Register for the AAUP NEPA Alliance Conference April 7th

Come to the 2018 AAUP NEPA Alliance Conference

“At Risk On Campus”

Co-sponsored by King’s College & Wilkes University AAUP Chapters


Saturday, April 7, 8:30-4:30pm

Wilkes University Student Center Ballroom

(Full breakfast, lunch, and snacks included)


$40 early-bird registration available until March 28:

One of four speakers: Dr. Javier Avila

Session title: “Visible: Breaking the Tradition of Otherness and Exclusion in Higher Education.”

Abstract: Dr. Ávila’s presentation will shed light on the concept of otherness as it relates to students of color and their challenges in higher education in terms of expectations, mentorship, student life, and the academic experience.
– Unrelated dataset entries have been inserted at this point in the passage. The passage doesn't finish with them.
Formula	Case	Functional	Remark	Result
a bilayer of α-In2Se3-type Ga2Se3 (fourfold side up) on α-In2Se3-type Ga2Se3 (fourfold side down) sliding from AbBcA BaCcB to AbBcA CbAaC stacking	sites lettered from the bottom, anions in capitals	rev-vdW-DF2	not checked against measurements; sensitive to the choice of valence shells; a change to the β form may be easier than sliding	sliding barrier ΔE 18.18 meV per unit cell; energy barrier per unit area for interlayer sliding 1.448 meV/Å^2
HfS2 on ZrS2 (antiparallel heterobilayer, AbC AcB → AbC BaC sliding)	stacking sequence read from the bottom up, capital letters denote anions, lattice-matched by strain	r2SCAN+rVV10	not checked against measurements	sliding barrier (out of AbC AcB stacking) 12.80 meV per unit cell; sliding barrier per area (out of AbC AcB stacking) 1.109 meV/Å²; sliding barrier (out of AbC BaC stacking) 10.89 meV per unit cell; peak interlayer shear stress (out of AbC AcB stacking) 258 MPa
antiparallel-stacked SnSe2 bilayer (interlayer sliding, AbC AcB → AbC BaC)	layers pressed together at 4 GPa, registry given from bottom to top, anions as capital letters	optB86b-vdW	not checked against measurements; sensitive to the choice of valence shells	sliding barrier ΔE 69.62 meV per unit cell; energy barrier per unit area for interlayer sliding 5.477 meV/Å^2; maximum lateral force per unit area during interlayer sliding 1239 MPa
parallel-oriented MoS2 bilayer during a lateral shift of its top layer from AbA BcB to AbA CaC stacking	layers pressed together at 8 GPa, registry given from bottom to top, anions as capital letters	optB86b-vdW	not checked against measurements; sensitive to the choice of valence shells	sliding barrier ΔE 59.75 meV per unit cell; energy barrier per unit area for interlayer sliding 6.905 meV/Å^2; maximum lateral force per unit area during interlayer sliding 1890 MPa
two-quintuple-layer α-In2Se3 slab (tetrahedral sides adjoining the van der Waals gap) during interlayer slip from AcBbA-BcCaB to AcBbA-CaAbC	biaxial strain of +4%, stacking sequence read from the bottom up, capital letters denote anions	r2SCAN+rVV10	not checked against measurements; a change to the β form may be easier than sliding	sliding barrier ΔE 27.34 meV per unit cell; energy barrier per unit area for interlayer sliding 1.799 meV/Å^2
bilayer of α-In2Se3-type In2S3 (fourfold side down) sliding from AbBcA BaAcB to AbBcA CbBaC stacking	anion positions in capital letters, lowest atomic plane first	LDA	not checked against measurements; rough, as the gap is nearly or fully closed; a layer's own planes slip at some shifts, so it may keep its form only by symmetry; a change to the β form may be easier than sliding	sliding barrier (out of AbBcA BaAcB stacking) 21.86 meV per unit cell; sliding barrier per area (out of AbBcA BaAcB stacking) 1.726 meV/Å²; sliding barrier (out of AbBcA CbBaC stacking) 21.21 meV per unit cell
antiparallel-stacked SnS2 bilayer (interlayer sliding, AbC AcB → AbC BaC)	layers pressed together at 1 GPa, registry given from bottom to top, anions as capital letters	optB86b-vdW	not checked against measurements; sensitive to the choice of valence shells	sliding barrier ΔE 28.92 meV per unit cell; energy barrier per unit area for interlayer sliding 2.480 meV/Å^2; maximum lateral force per unit area during interlayer sliding 591 MPa
0°-aligned H-MoTe2 bilayer undergoing interlayer slip from AbA BcB to AbA CaC	layers pressed together at 8 GPa, registry given from bottom to top, anions as capital letters	rev-vdW-DF2	not checked against measurements; sensitive to the choice of valence shells	sliding barrier ΔE 94.49 meV per unit cell; energy barrier per unit area for interlayer sliding 8.792 meV/Å^2; maximum lateral force per unit area during interlayer sliding 2156 MPa
PtSe2 on HfSe2 (antiparallel heterobilayer, AbC AcB → AbC BaC sliding)	stacking sequence read from the bottom up, capital letters denote anions, lattice-matched by strain	r2SCAN+rVV10	not checked against measurements	sliding barrier (out of AbC AcB stacking) 24.35 meV per unit cell; sliding barrier per area (out of AbC AcB stacking) 2.036 meV/Å²; sliding barrier (out of AbC BaC stacking) 8.50 meV per unit cell; peak interlayer shear stress (out of AbC AcB stacking) 410 MPa
antiparallel bilayer of PtSe2 on GaSe sliding from AbbA BaC to AbbA CbA stacking	stacking sequence read from the bottom up, capital letters denote anions, lattice-matched by strain	r2SCAN+rVV10	not checked against measurements	sliding barrier (out of AbbA BaC stacking) 16.27 meV per unit cell; sliding barrier per area (out of AbbA BaC stacking) 1.359 meV/Å²; sliding barrier (out of AbbA CbA stacking) 15.32 meV per unit cell
bilayer of α-In2Se3-type Ga2S3 (fourfold side up) on α-In2Se3-type Ga2S3 (fourfold side down) sliding from AbBcA BaCcB to AbBcA CbAaC stacking	anion positions in capital letters, lowest atomic plane first	optB86b-vdW	not checked against measurements; sensitive to the choice of valence shells; a change to the β form may be easier than sliding	sliding barrier ΔE 15.72 meV per unit cell; energy barrier per unit area for interlayer sliding 1.393 meV/Å^2
parallel-oriented WS2 bilayer during a lateral shift of its top layer from AbA BcB to AbA CaC stacking	layers pressed together at 2 GPa, registry given from bottom to top, anions as capital letters	optB86b-vdW	not checked against measurements; sensitive to the choice of valence shells	sliding barrier ΔE 26.12 meV per unit cell; energy barrier per unit area for interlayer sliding 3.005 meV/Å^2; maximum lateral force per unit area during interlayer sliding 828 MPa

An examination of several areas of representation–the media, literature, faculty, and the curriculum–will raise questions and provide possible solutions regarding the issue of at-risk students on campus.


Bio: Javier Ávila’s distinguished career began in the Caribbean, where he taught English at the University of Puerto Rico for eight years. He moved to Pennsylvania and became a beloved educator at Northampton Community College. His extraordinary work with students earned him the 2015 Pennsylvania Professor of the Year Award sponsored by the Carnegie Foundation for the Advancement of Teaching and the Council for the Advancement and Support of Education.

In addition to his accomplishments in academia, Ávila is a renowned poet and novelist whose literary excellence propelled him to international recognition. His bestselling novel Different became an award-winning motion picture entitled Miente, which was screened in over a dozen countries. His poetry books The Symmetry of Time and The Dead Man’s Position earned him prestigious awards by the Pen Club and The Puerto Rico Institute of Culture, respectively. Other books—Broken Glass on the Carpet, The Professor in Ruins, and The Oldest Profession—cemented his reputation as a celebrated writer. Ávila’s books have been part of university curricula for years. He frequently visits colleges to discuss his work, motivating students to become better readers and writers. Audiences praise Ávila’s recent work for being a powerful voice for Latinos in the U.S.